During the year that I spent in Jerusalem, at the Schechter Institute as part of my rabbinical studies, in 2000-2001, I learned that Schechter – the Masorti Movement’s academic institution in Israel – prides itself on the seriousness with which it approaches halakhah (Jewish law). I am surprised, then, to see the Schechter administration act in direct contradiction of halakhah.
A few weeks ago, the Schechter faculty returned to work from a partial, week-long strike after contract negotiations between employees and the administration broke down. A year earlier, the institution had unilaterally imposed pay cuts of 5-11 percent on employees, citing these measures as a necessary response to the financial crisis and more specifically, the death of the institution’s largest donor. Even while cutting employees’ pay, the institution continued with the construction of new academic buildings in Jerusalem and Tel Aviv. After the cuts, employees decided to organize a union.

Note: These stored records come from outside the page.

B2HTaW5 (Amm2)
functional: r2SCAN
volumetric mass density: 17.04 g/cm3
signed distance to the hull of all other phases (positive above): 112 meV per atom
energy of cohesion: 7.13 eV/atom
density of states at the Fermi level: 0.42 per eV per atom

GaNbTi (P63/mmc)
functional: r2SCAN
volume per atom: 16.3 Å³ per atom

FeMnO6Sc2 (Pc)
functional: r2SCAN
E_form: -2.82 eV/atom

BeSiO3 (C2221)
functional: r2SCAN
magnetic moment: 0.00 μB per atom

FNaNi4O4 (I4/mmm)
functional: r²SCAN+rVV10
magnetic moment: 0.00 μB per atom

CsFeO2 (I-42d), transition: Néel
functional: r²SCAN disordered spins, mean field
mean-field Néel temperature T_N from disordered spin configurations: 1785 K

Ca4Mn3RuSi4 (P-4m2)
functional: r2SCAN
volumetric mass density: 3.69 g/cm3
signed distance to the hull of all other phases (positive above): 33 meV per atom
energy of cohesion: 4.12 eV/atom
density of states at the Fermi level: 0.27 per eV per atom

HfTaRh2 (I4/mmm)
functional: PBE
magnetic moment: 0.00 μB per atom

rock-salt YN (Fm-3m)
functional: PBE
modulus of rigidity (G): 121 GPa
Young's modulus: 289 GPa

Ag3AuTe2 (P-1)
functional: r²SCAN+rVV10
modulus of rigidity (G): 14 GPa
Young's modulus: 38 GPa

NaBeP (Pnma)
functional: HSE06
theoretical band-gap energy: 2.22 eV

BaFRhS (P4/nmm)
functional: PBE
magnetic moment: 0.26 μB per atom

N2NaTa (R-3m), spin-restricted
functional: r2SCAN
E_form: -1.12 eV/atom

AsBaK (P63/mmc)
functional: HSE06
theoretical minimum direct band gap: 0.76 eV

Sr(OH)F (strontium hydroxide fluoride) (Cm)
functional: r²SCAN+rVV10
E_form: -2.81 eV/atom

CsI4 (I4/mmm)
functional: r²SCAN+rVV10
E_form: -0.65 eV/atom

AlNaS2 (C2)
functional: r²SCANh
theoretical band-gap energy: 4.18 eV

MnO3V (P-1)
functional: r²SCAN+U
volumetric mass density: 4.82 g/cm3

Ni5Be3 (P4/mmm)
functional: r2SCAN
E_form: -0.28 eV/atom

orthorhombic calcium metastannate
functional: r²SCAN+rVV10
magnetic moment: 0.00 μB per atom

AsNi9 (P-1)
functional: PBE
magnetic moment: 0.36 μB per atom

Mg3Mn2Na5Se10 (C2/m)
functional: r2SCAN
remark: the magnetic order is undecided
maximum local moment m_max: 3.36 Bohr magnetons
spontaneous magnetization: 0.15 T
magnitude of the spin polarisation of the Fermi-level density of states: 4 %
FM stabilisation energy against the most favourable competing order: 2 meV per magnetic atom

B2Co3Ta (P6/mmm)
functional: r2SCAN
volume per atom: 9.7 Å³ per atom

KN2NaO6 (R3m)
functional: r²SCANh
volume per atom: 13.7 Å³ per atom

Calculated properties

| Compound | Symmetry | System | Method | Remark | Result |
|---|---|---|---|---|---|
| bcc Ti | - | - | r²SCAN | - | density of states within about 0.2 eV of the Fermi level 2.221 states/eV per atom; mean Fermi velocity 3.029 10⁵ m/s; energy relative to the hcp structure 137.0 meV/atom |
| Hg | P6/mmm | +1.6% uniaxial strain along [0001], other dimensions held | r²SCAN | doubtful | density of states within about 0.2 eV of the Fermi level 0.152 states/eV per atom |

DFT results

Within r2SCAN+U, CuMo12O48Zn11 (P1, #1) is found to have a magnetisation μ0M of 0.011 T. Within r2SCAN, ScPS (Pnma) is found to have a CIELAB lightness L* of 70, a CIE a* of -1, a CIE 1976 b* coordinate of -4 and a CIELAB chroma of 4.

Computed values

With PBEsol on HSE06 geometries, we obtain for As on Hf's site in monoclinic HfO2 (P21/c) (charge 0, spin 1/2, about C1 symmetry, nucleus: Hf with 7 O at 2.03 to 2.24 Å, 3.69 Å from the atom with the most spin) (remark: this charge is never the stable one; the isotropic part lacks core polarization) an isotropic hyperfine coupling constant of ¹⁷⁷Hf of 11.4 MHz and a dipolar ¹⁷⁷Hf hyperfine coupling constant T (A∥ = a_iso + 2T) of 1.50 MHz.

At the HSE06@PBE level, a chlorine-for-oxygen substitution (Cl_O) (site 1 of 4) in LaYTa2O8 (P2) (6.25% Cl) shows a calculated largest energy gap near the Fermi level of 3.938 eV, a calculated electronic gap between occupied and empty levels of 1.716 eV, a net magnetic moment of the simulation cell (spin only) of 1 μB and a largest atomic spin magnetic moment of 0.553 μB.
Calculated properties

A sheet of GeWTe3 was studied in DFT-PBEsol, where its formation energy equals 0.29 eV per atom.
Within PET-OMAD-S (machine-learned potential), ThCr2Si2-type BaPd2As2 (I4/mmm) is found to have a formation energy of -0.76 eV per atom.
Within SevenNet-0 (machine-learned potential), Zn2SnGeO6 (R3, rhombohedral) is found to have a formation energy of -1.56 eV per atom.
LuYOsAg (F-43m) was studied in PET-MAD-S 1.6 (machine-learned potential), where its formation energy equals -0.31 eV per atom.
scheelite-type BaWO4 was studied in DFT-PBEsol (remark: doubtful: it includes the strain energy of another functional's geometry), where its formation energy equals -2.65 eV per atom. Measurements on it find a formation enthalpy of -1703 kJ/mol (298 K).
zincblende BP (F-43m, cubic) was studied in DFT (r2SCAN) (remark: doubtful: it includes the strain energy of another functional's geometry), where its formation energy equals -0.48 eV per atom. Experimentally, BP (F-43m) has a formation enthalpy of -115 kJ/mol (give or take 0.024, from β-rhombohedral boron and white phosphorus, at 298 K, by fluorine combustion calorimetry).
Within TPSS, PbZrSn2O8 (Cmm2, orthorhombic) (remark: doubtful: it includes the strain energy of another functional's geometry) is found to have a formation energy of -1.97 eV per atom.
Within PET-OMat-S (machine-learned potential), Li4Cu2AgAl (R-3m, rhombohedral) is found to have a formation energy of -0.08 eV per atom.
ordered Si0.5Ge0.25Sn0.25 (Cm, monoclinic) was studied in DFT (r2SCAN), where its formation energy equals 0.10 eV per atom.
Within SCAN, Pt6GeGa2 (P-6, hexagonal) (remark: doubtful: it includes the strain energy of another functional's geometry) is found to have a formation energy of -0.44 eV per atom.
Within SevenNet-l3i5 (machine-learned potential), osbornite (TiN) is found to have a formation energy of -1.78 eV per atom. When it is measured, the formation enthalpy is -336 kJ/mol (NaCl type, 298 K).
Within DFT-PBE, TaMo2 (Fmmm, orthorhombic) is found to have a formation energy of -0.09 eV per atom.
Within DFT-PBE, VNbCN (P3m1, trigonal) (remark: doubtful: it includes the strain energy of another functional's geometry) is found to have a formation energy of -0.74 eV per atom.
alpha-cristobalite GeO2 was studied in revPBE+D3(BJ) (remark: doubtful: it includes the strain energy of another functional's geometry), where its formation energy equals -1.55 eV per atom. Experiment gives GeO2 (phase not stated) a formation enthalpy of -580 kJ/mol (298 K).
Hf2TiC3 (Immm, orthorhombic) was studied in DFT-PBE (remark: doubtful: it includes the strain energy of another functional's geometry), where its formation energy equals -0.98 eV per atom.
Within PBE+D3(BJ), YTaBr2Cl6 (P1, triclinic) is found to have a formation energy of -1.69 eV per atom.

According to Dr. Paul Mandel, a faculty member and union leader, Schechter did everything possible to stop the union. When employees sought to gather employee signatures to form a union, they used an employee list provided by the administration. But when they reported that they had reached the necessary percentage to form a union, Schechter produced new employee lists with names of former workers who were no longer on the payroll. The administration also publicly disparaged the union in an effort to dissuade employees from joining. And once the union was formed, Schechter allegedly paid tens of thousands of shekels per month to an consulting firm charged with breaking the union.